Two quick points before we start. First off, Amanda Conner and Jimmy Palmiotti are two of that rare breed of comic creators whose work is always, without exception, worth reading. For years now the pair have been turning in top flight, endlessly varied creator owned material and some of the best work for hire comics on the planet. They don’t get huge amounts of acclaim, because people who are consistently very good at their jobs don’t tend to, but it’s deserved and long overdue.
Secondly, this is the first collection of a book that ends today. For a lot of readers, that’s a kiss of death which is a shame as it’s almost never true. I’ve worked in comics, as a retailer, journalist and writer for over a decade and in that time one of the biggest lessons I’ve learned is the validity of individual interpretations. A creative team’s run on a book, especially if they’re given a chance to wrap it up, is no less valid than an ongoing series. In fact, it’s arguably more valid, the individuality of vision giving the story an urgency and measure that a lot of ‘eternal’ books desperately need and frequently lack.
That’s what’s happened here, it’s great and you should buy it. Here’s why.
Kori, aka Starfire, is one of the most powerful characters in the DCU. Weirdly she’s also often been written as either a mindless bimbo, a child or a piece of sentient cheesecake with occasional dialogue. Conner and Palmiotti cut through all this, take the basic elements of her character and completely rebuild her. In doing so, they simultaneously improve everything about her and keep absolute faith with the core concepts of the character.

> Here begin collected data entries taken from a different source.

DFT results

## HoCr₂Fe₁₀ (Immm)
DFT-PBE results
unit cell dimension a: 4.660 angstrom
length of lattice vector b: 8.329 angstrom
lattice parameter c: 8.418 angstrom

## ordered Hf₀.₅Ti₀.₅SiN₂O (P1)
DFT-PBE results
ρ: 4.443 g/cm^3
mean nearest-neighbour (NN) spacing: 1.746 angstrom
unit cell dimension a: 5.300 angstrom
length of lattice vector b: 5.439 angstrom
lattice parameter c: 5.574 angstrom
average distance from the Ti site to its 4 nearest neighbors: 1.932 angstrom

## Cd₂Zn (P6₃/mmc), at 6 GPa
DFT-PBE results
average volume per atom: 19 Å³/atom

## FeNiSi₂ (Pmn2₁), -4.5% (001) biaxial strain, out-of-plane dimension fixed
PET-OMat-S (machine-learned potential) results
total energy per atom referenced to zero strain: 71.42 meV atom⁻¹
avg. in-plane stress (+ = tension): -23.75 GPa

## ordered Zr₀.₅Ti₀.₅PdSi₂ (Pm)
DFT-PBEsol results
shortest bond length from Pd to its first coordination sphere: 2.466 angstrom
largest Pd–ligand distance in the first coordination shell: 2.740 angstrom

## SbAgSn2Al2 (P-6m2), at 6 GPa
DFT-PBE results
average volume per atom: 21 Å³/atom

## HfMo₂N₃ (P6̄m2)
WC results
remark: doubtful: it includes the strain energy of another functional's geometry
energy relative to the ordered P3̄m1 structure: 15.26 meV atom⁻¹

## cubic KTaO₃
MACE-MPA-0 (machine-learned potential) results
polycrystalline longitudinal sound velocity: 6.905 km s⁻¹
polycrystalline transverse sound velocity: 4.061 km s⁻¹
Debye characteristic temperature from elastic data: 568.5 K
measured: Debye temperature = 594 K (cubic perovskite, from elastic constants)

## SnSi₂ (P6/mmm)
PW91 results
E_f: 0.5 eV per atom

Their take on Kori has almost no filter. She’s an endlessly friendly, emotionally open young woman who can fly, is nearly invulnerable, has precisely no concept of metaphor or nuance and not much more of personal space. She’s incredibly, relentlessly sweet but that sweetness is tied in to a genuine innocence that’s fundamental to the character. She’s still a 6 foot plus, orange skinned powerhouse but she has agency not artifice. She’s not an idiot, a child, a bimbo or a slut. She’s an alien and everything from her lack of filter to her cheerful willingness to use her powers speaks to that. It’s a tiny, subtle shift but it’s a revolutionary one.
That’s reflected throughout the rest of the script too. This first volume sees her fight a bounty hunter from her home world, help another local superhuman and assist in disaster relief after a hurricane hits her new Florida home. She approaches each one with the same absolute dedication and compassion and that leads to moments of surprisingly visceral emotional impact. When the local sheriff mentions her grandmother has passed away, Kori tears up. It’s another moment of complete honesty and it takes Stella, the wonderfully grumpy local sheriff, out at the knees. Handled differently, a scene featuring two female leads brought to tears over a recent bereavement would feel crack handed. Here it’s gentle, compassionate and real. Likewise the later moment where Kori gets a job at the local aquarium by talking to one of their dolphins about why she’s sad. From other characters it would play as deeply odd. From Kori, especially in the hands of a team this great, it’s just who she is.
That level of intelligence is present throughout. Conner and Palmiotti love titling individual scenes and that gives the book a rapid fire delivery that feels like a well-paced sitcom. There’s a sense of scale to every event and the format lets them shift gear from comedy to pathos without breaking stride. Likewise Emanuela Lupachino and Micro Pierfederici on pencils successfully communicate that subtle shift to Kori I mentioned earlier. She’s still an intensely glamorous character but they have an understanding of her physicality that previous artists have almost always lacked. This Kori is still a bombshell, in every sense of the word, but she’s also a bright, cheerful young woman with a sense of humor that’s far more wry than it first seems.
The inks by Ray McCarthy and Trevor Scott help immensely too, giving the series a fluid but detaild look while Hi-Fi’s colors give it the lush, sun drenched look that Florida needs. The art team also excel at the pictograms showing Kori’s literal interpretations of Earth slang, frequently the best gags in any given issue. Finally, Tom Napolitano’s letters give the entire cast unique timbres too their voices that help ground the whole book.
So, this is a series that won’t be returning after issue 12 and that’s a crying shame because I’d argue Starfire has never been better written. However, we do get 12 issues of one of the kindest people in the DCU trying to understand Florida, written and drawn by some truly A-list talent. I’d have loved to see more, but I’m so glad we got what we did.